Friday, April 3, 2020

Missouri's highest court affirms arbitration ruling in favor of employee, reverses trend


By John Breslin | Jan 27, 2020


Missouri's highest court has ruled against a company that attempted to arbitrate a disability discrimination claim.

The result is a reversal of other recent rulings by the MIssouri Supreme Court, which has largely found in favor of employers where there is a dispute over an arbitration agreement.

Most notably, the court in late 2018 overturned a lower court decision in the case of an at-will employee who argued his contract was null and void due to his employment status.

Professor Rafael Gely | University of Missouri

At-will employees can be fired for no reason unless it is explicitly illegal – such as racial discrimination, for example.

In the recent case, the panel affirmed a Circuit Court finding that a former Dollar Tree employee, who was legally blind, did not knowingly electronically sign an arbitration agreement.

She is suing the company for disability discrimination, claiming that it refused to allow her to have a service dog at work.

In its ruling, the Supreme Court noted that the lower court could not rule on the motion to compel arbitration until it could find whether there was an agreement.

But the circuit court order was short, with no accompanying reason: "Motion to compel arbitration and stay proceedings is hereby denied."

At the core of the case was whether the employee knowingly signed the arbitration  agreement, which included her electronic signature. However, the plaintiff argued that she was not allowed to use her magnifier on the computer screen and was prompted to sign what were described as a standard documents.

"Nothing suggests the order overruling the motion to compel arbitration was not supported by substantial evidence," the Supreme Court ruled, saying it was not going to second-guess the circuit court on the facts.

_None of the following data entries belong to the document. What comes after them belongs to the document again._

# The electronic structure of Rb3SrCaCdCl9, state by state (part 2 of 2)

The nominal charges in Rb3SrCaCdCl9 are Rb +1, Sr +2, Ca +2, Cd +2 and Cl -1. A search with a learned interatomic potential found its low states, of which a few were chosen to stand for the rest. The states were relaxed in DFT (VASP 6.6.1, r²SCAN+rVV10, PAW, a cutoff of 600 eV, no spin-orbit coupling and no U), keeping their symmetry. They were picked by the potential's energies, as the lowest states of the close polymorphs and of some unlike ones, with samples of the orderings, so some low states are left out. The relaxations used a coarser k-mesh than the final energies and bands. A structure is given by its space group, its conventional cell in Å and degrees, and one atom of each site, with its Wyckoff position and fractional coordinates. Wave vectors and meshes refer to the primitive cell that was calculated, which isn't always the one printed. An atom's neighbours are those within 1.2 times the distance of its nearest, with each distance scaled by the two atoms' covalent radii, and any within the sum of those radii.

F2-371, an ordering of polymorph F2, has 60 atoms in the cell that was calculated.
Its relaxation, from the learned potential's structure, with the volume in Å³/atom, the pressure in GPa, the largest force in eV/Å and the energy in meV/atom above the last step's:
28.481 +0.42 0.105 +0.61
28.928 +0.02 0.097 +0.63
28.677 +0.05 0.013 0.00
Relaxed:
P1; a 7.079, b 13.199, c 18.904, α 92.2, β 97.2, γ 100.3
Rb 0.965 0.287 0.957
Rb 0.371 0.375 0.371
Rb 0.636 0.632 0.626
Rb 0.036 0.709 0.042
Rb 0.799 0.455 0.794
Rb 0.700 0.040 0.713
Rb 0.463 0.794 0.460
Rb 0.869 0.881 0.876
Rb 0.131 0.127 0.121
Rb 0.541 0.203 0.547
Rb 0.295 0.961 0.288
Rb 0.195 0.538 0.207
Sr 0.417 0.582 0.916
Sr 0.094 0.415 0.590
Sr 0.916 0.081 0.415
Sr 0.913 0.585 0.416
Ca 0.587 0.410 0.084
Ca 0.582 0.923 0.082
Ca 0.246 0.759 0.751
Ca 0.742 0.749 0.244
Cd 0.415 0.085 0.917
Cd 0.254 0.241 0.753
Cd 0.747 0.248 0.248
Cd 0.086 0.921 0.587
Cl 0.436 0.931 0.829
Cl 0.397 0.237 0.006
Cl 0.275 0.557 0.494
Cl 0.272 0.500 0.042
Cl 0.741 0.486 0.965
Cl 0.731 0.442 0.510
Cl 0.616 0.767 0.991
Cl 0.054 0.580 0.683
Cl 0.442 0.375 0.670
Cl 0.447 0.338 0.204
Cl 0.894 0.319 0.131
Cl 0.917 0.269 0.682
Cl 0.770 0.591 0.154
Cl 0.224 0.395 0.839
Cl 0.583 0.215 0.829
Cl 0.094 0.681 0.870
Cl 0.560 0.666 0.790
Cl 0.085 0.112 0.841
Cl 0.932 0.416 0.319
Cl 0.899 0.752 0.514
Cl 0.750 0.057 0.991
Cl 0.781 0.006 0.545
Cl 0.239 0.986 0.470
Cl 0.242 0.952 0.004
Cl 0.132 0.262 0.488
Cl 0.562 0.078 0.177
Cl 0.921 0.890 0.158
Cl 0.939 0.849 0.703
Cl 0.385 0.830 0.629
Cl 0.404 0.782 0.168
Cl 0.270 0.091 0.659
Cl 0.709 0.899 0.339
Cl 0.089 0.726 0.320
Cl 0.595 0.180 0.365
Cl 0.052 0.160 0.287
Cl 0.560 0.615 0.334
Rb has 8 Cl at 3.20–3.59 Å; Sr has 6 Cl at 2.81–2.90 Å; Ca has 6 Cl at 2.68–2.77 Å; Cd has 6 Cl at 2.60–2.71 Å.
By those neighbours, the Rb polyhedra share edges and faces with one another and form sheets; the Sr polyhedra share corners and edges with one another and form isolated groups; the Ca polyhedra share corners and edges with one another and form isolated groups; the Cd polyhedra share corners and edges with one another and form isolated groups. All the bonds between cations and anions together form a three-dimensional network.

F2-371, relaxed in DFT, seen along a (left) and along b (right), with its conventional cell outlined. Polyhedra are drawn round Cd, and the bonds of Rb, Sr and Ca are left out.

Volume 28.68 Å³/atom. Energy +0.7 meV/atom above DFT's lowest, where the learned potential had +0.9 above its own lowest of these.
On the final k-mesh, 4×2×2, the largest force is 0.012 eV/Å.
The gap is 4.82 eV, and the smallest direct one 4.83 eV.
The valence top lies at k = (0.000, 0.500, 0.000) in the calculated cell's axes, and is 92% Cl p and 7% Cd d. Its inverse masses along x, y and z are -0.07, 0.08 and 0.23 per electron mass.

F19 -0.00326 0.00970 0.05446
F20 0.06223 0.07542 -0.00984
F21 -0.11506 0.08698 -0.00955
F22 0.17594 -0.09824 -0.03324
F23 0.03649 -0.03664 0.04193
F24 -0.10723 -0.07714 -0.01088
Ag1 -0.00297 -0.02016 -0.00022
Ag2 0.00297 -0.02016 0.00022
Pb1 -0.02275 0.00102 -0.01809
Pb2 0.02275 0.00102 0.01809

strain xx -1%
b1 5×4×4 -0.89210830 133.38351249 132.49140419
b2 5×4×4 0.00000000 126.00000000 126.00000000
b3 5×4×4 -0.00000000 126.00000000 126.00000000
stress -1.9906 -0.7032 -0.6865 0.0000 -0.0133 0.0000
B1 -0.18905 0.00774 0.09562
B2 -0.04425 0.01124 0.13949
B3 0.03763 -0.05452 0.07439
B4 0.18905 0.00774 -0.09562
B5 0.04425 0.01124 -0.13949
B6 -0.03763 -0.05452 -0.07439
F1 -0.26028 -0.06644 0.11044
F2 0.31284 0.03684 0.08614
F3 0.00287 0.00295 -0.04004
F4 -0.02432 -0.01199 -0.04275
F5 0.27377 0.01148 0.10620
F6 -0.36289 -0.00228 0.14189
F7 0.26028 -0.06644 -0.11044
F8 0.06195 -0.07621 -0.00974
F9 -0.00287 0.00295 0.04004
F10 -0.31284 0.03684 -0.08614
F11 -0.27377 0.01148 -0.10620
F12 0.36289 -0.00228 -0.14189
F13 0.03606 0.03584 0.04074
F14 0.18303 0.10361 -0.03495
F15 -0.11102 0.08157 -0.01003
F16 0.02432 -0.01199 0.04275
F17 -0.00216 -0.00690 0.05245
F18 -0.11890 -0.08934 -0.00781
F19 0.00216 -0.00690 -0.05245
F20 -0.06195 -0.07621 0.00974
F21 0.11890 -0.08934 0.00781
F22 -0.18303 0.10361 0.03495
F23 -0.03606 0.03584 -0.04074
F24 0.11102 0.08157 0.01003
Ag1 0.00386 0.01964 0.00102
Ag2 -0.00386 0.01964 -0.00102
Pb1 0.02883 -0.00323 0.01934
Pb2 -0.02883 -0.00323 -0.01934

strain yy +1%
b1 5×4×4 -0.89097595 133.38351249 132.49253654
b2 5×4×4 -0.00000000 126.00000000 126.00000000
b3 5×4×4 0.00000000 126.00000000 126.00000000
stress 0.6508 2.0220 0.6362 0.0000 0.0054 0.0000
B1 -0.15548 -0.01076 -0.08544
B2 0.02818 0.04119 0.15579
B3 0.12865 -0.02973 -0.09642
B4 0.15548 -0.01076 0.08544
B5 -0.02818 0.04119 -0.15579
B6 -0.12865 -0.02973 0.09642
F1 0.01438 0.07629 -0.04454
F2 -0.04675 -0.05144 0.01343
F3 0.02938 -0.01863 0.02345
F4 -0.01008 -0.01299 0.03141
F5 -0.02081 0.01163 -0.02464
F6 0.03554 0.00164 -0.00222
F7 -0.01438 0.07629 0.04454

DAV:   8    -0.314882395419E+03    0.10654E-04   -0.68382E-06  2648   0.163E-02    0.143E-02
DAV:   9    -0.314882394208E+03    0.12109E-05   -0.66612E-06  2408   0.184E-02
   1 F= -.31488239E+03 E0= -.31488239E+03  d E =-.245564E-38

S499, as DFT relaxed it:
P1; a 6.836, b 8.962, c 28.354, α 85.7, β 87.8, γ 68.8
Al 0.860 0.883 0.974
Al 0.643 0.232 0.681
Al 0.791 0.893 0.599
Al 0.684 0.605 0.685
Al 0.362 0.887 0.824
Al 0.068 0.395 0.475
Al 0.796 0.748 0.182
Al 0.585 0.509 0.134
Al 0.578 0.130 0.143
Al 0.569 0.393 0.323
Bi 0.297 0.529 0.899
Bi 0.924 0.244 0.905
Bi 0.503 0.045 0.397
Bi 0.133 0.758 0.403
Cl 0.791 0.394 0.508
Cl 0.924 0.711 0.660
Cl 0.631 0.884 0.786
Cl 0.532 0.108 0.627
Cl 0.806 0.471 0.747
Cl 0.133 0.131 0.817
Cl 0.636 0.791 0.557
Cl 0.407 0.825 0.900
Cl 0.074 0.636 0.985
Cl 0.388 0.782 0.679
Cl 0.277 0.261 0.942
Cl 0.637 0.438 0.960
Cl 0.229 0.717 0.804
Cl 0.008 0.043 0.996
Cl 0.036 0.965 0.574
Cl 0.939 0.514 0.862
Cl 0.371 0.345 0.720
Cl 0.711 0.420 0.633
Cl 0.840 0.936 0.898
Cl 0.923 0.068 0.708
Cl 0.579 0.327 0.845
Cl 0.576 0.913 0.008
Cl 0.446 0.372 0.183
Cl 0.836 0.351 0.280
Cl 0.907 0.507 0.140
Cl 0.652 0.005 0.214
Cl 0.378 0.647 0.318
Cl 0.392 0.646 0.079
Cl 0.624 0.330 0.398
Cl 0.312 0.159 0.487
Cl 0.302 0.121 0.115
Cl 0.481 0.774 0.441
Cl 0.846 0.956 0.456
Cl 0.392 0.248 0.306
Cl 0.185 0.571 0.498
Cl 0.736 0.262 0.096
Cl 0.148 0.023 0.359
Cl 0.027 0.659 0.234
Cl 0.832 0.885 0.116
Cl 0.044 0.449 0.399
Cl 0.490 0.718 0.189
Cl 0.784 0.851 0.342
Al has 4 or 5 Cl at 2.07–2.43 Å; Bi has 7 Cl at 2.62–3.05 Å.

The relaxation of S499 on the coarser k-mesh, printed by the script:
step   energy/eV  volume/Å³  force/(eV/Å)  pressure/GPa  cycles
   1  -629.56675   1606.017        0.3786         0.661       9
   2   -629.5599   1638.341        0.3833         0.458      13
   3  -629.63215   1614.672        0.0433         0.071      11
   4  -629.63418   1614.476        0.0152         0.054      13

VASP's OSZICAR for S499, on the final 4×3×1 k-mesh:
       N       E                     dE             d eps       ncg     rms          rms(c)
DAV:   1    -0.629641416353E+03   -0.62964E+03   -0.90739E+00  4245   0.933E+00    0.594E+00
DAV:   2    -0.629640742399E+03    0.67395E-03   -0.76638E-01  6210   0.278E+00    0.495E+00
DAV:   3    -0.629634841291E+03    0.59011E-02   -0.11988E-01  5985   0.961E-01    0.715E-01
DAV:   4    -0.629634656256E+03    0.18504E-03   -0.28302E-02  5460   0.439E-01    0.553E-01
DAV:   5    -0.629634646375E+03    0.98806E-05   -0.27351E-03  5985   0.122E-01    0.478E-01
DAV:   6    -0.629634637416E+03    0.89588E-05   -0.28551E-04  4980   0.441E-02    0.270E-01
DAV:   7    -0.629634712546E+03   -0.75130E-04   -0.34072E-04  5010   0.456E-02    0.823E-02
DAV:   8    -0.629634686999E+03    0.25547E-04   -0.85512E-05  4830   0.217E-02    0.379E-02
DAV:   9    -0.629634684521E+03    0.24783E-05   -0.11809E-05  2655   0.115E-02
   1 F= -.62963468E+03 E0= -.62963468E+03  d E =-.113319E-39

"Challenging an arbitration provision in an employment contract is very difficult to argue, enforced except in very narrow and limited circumstances," said professor Rafael Gely of the University of Missouri School of Law Center for the Study of Dispute Resolution.

Gely told the St. Louis Record that since 1980, the U.S. Supreme Court has repeatedly upheld that the Federal Arbitration Act applies to an employer-employee relationship. Prior to that year, a 1925 act was used to resolve commercial disputes, Gely said.

"The court will send the case to arbitration unless (the plaintiff) is challenging some aspect of the agreement: a delegation clause ... (or) some problem with the way the clause was forrmatted," Gely said.

A delegation clause states that it is the arbitrator who decides whether the dispute is fit for arbitration, not a court.

The U.S. Supreme Court last year overturned lower court rulings relating to the delegation clause, finding that when parties agree to delegation to the arbitrator, then the court must follow the intent of the agreement.

In Missouri, the Supreme Court, in Soars v. Easter Seals Midwest, upheld an arbitration agreement signed at the commencement of at-will employment. It drew a distinction between an agreement signed when first hired and one made during the course of at-will employment.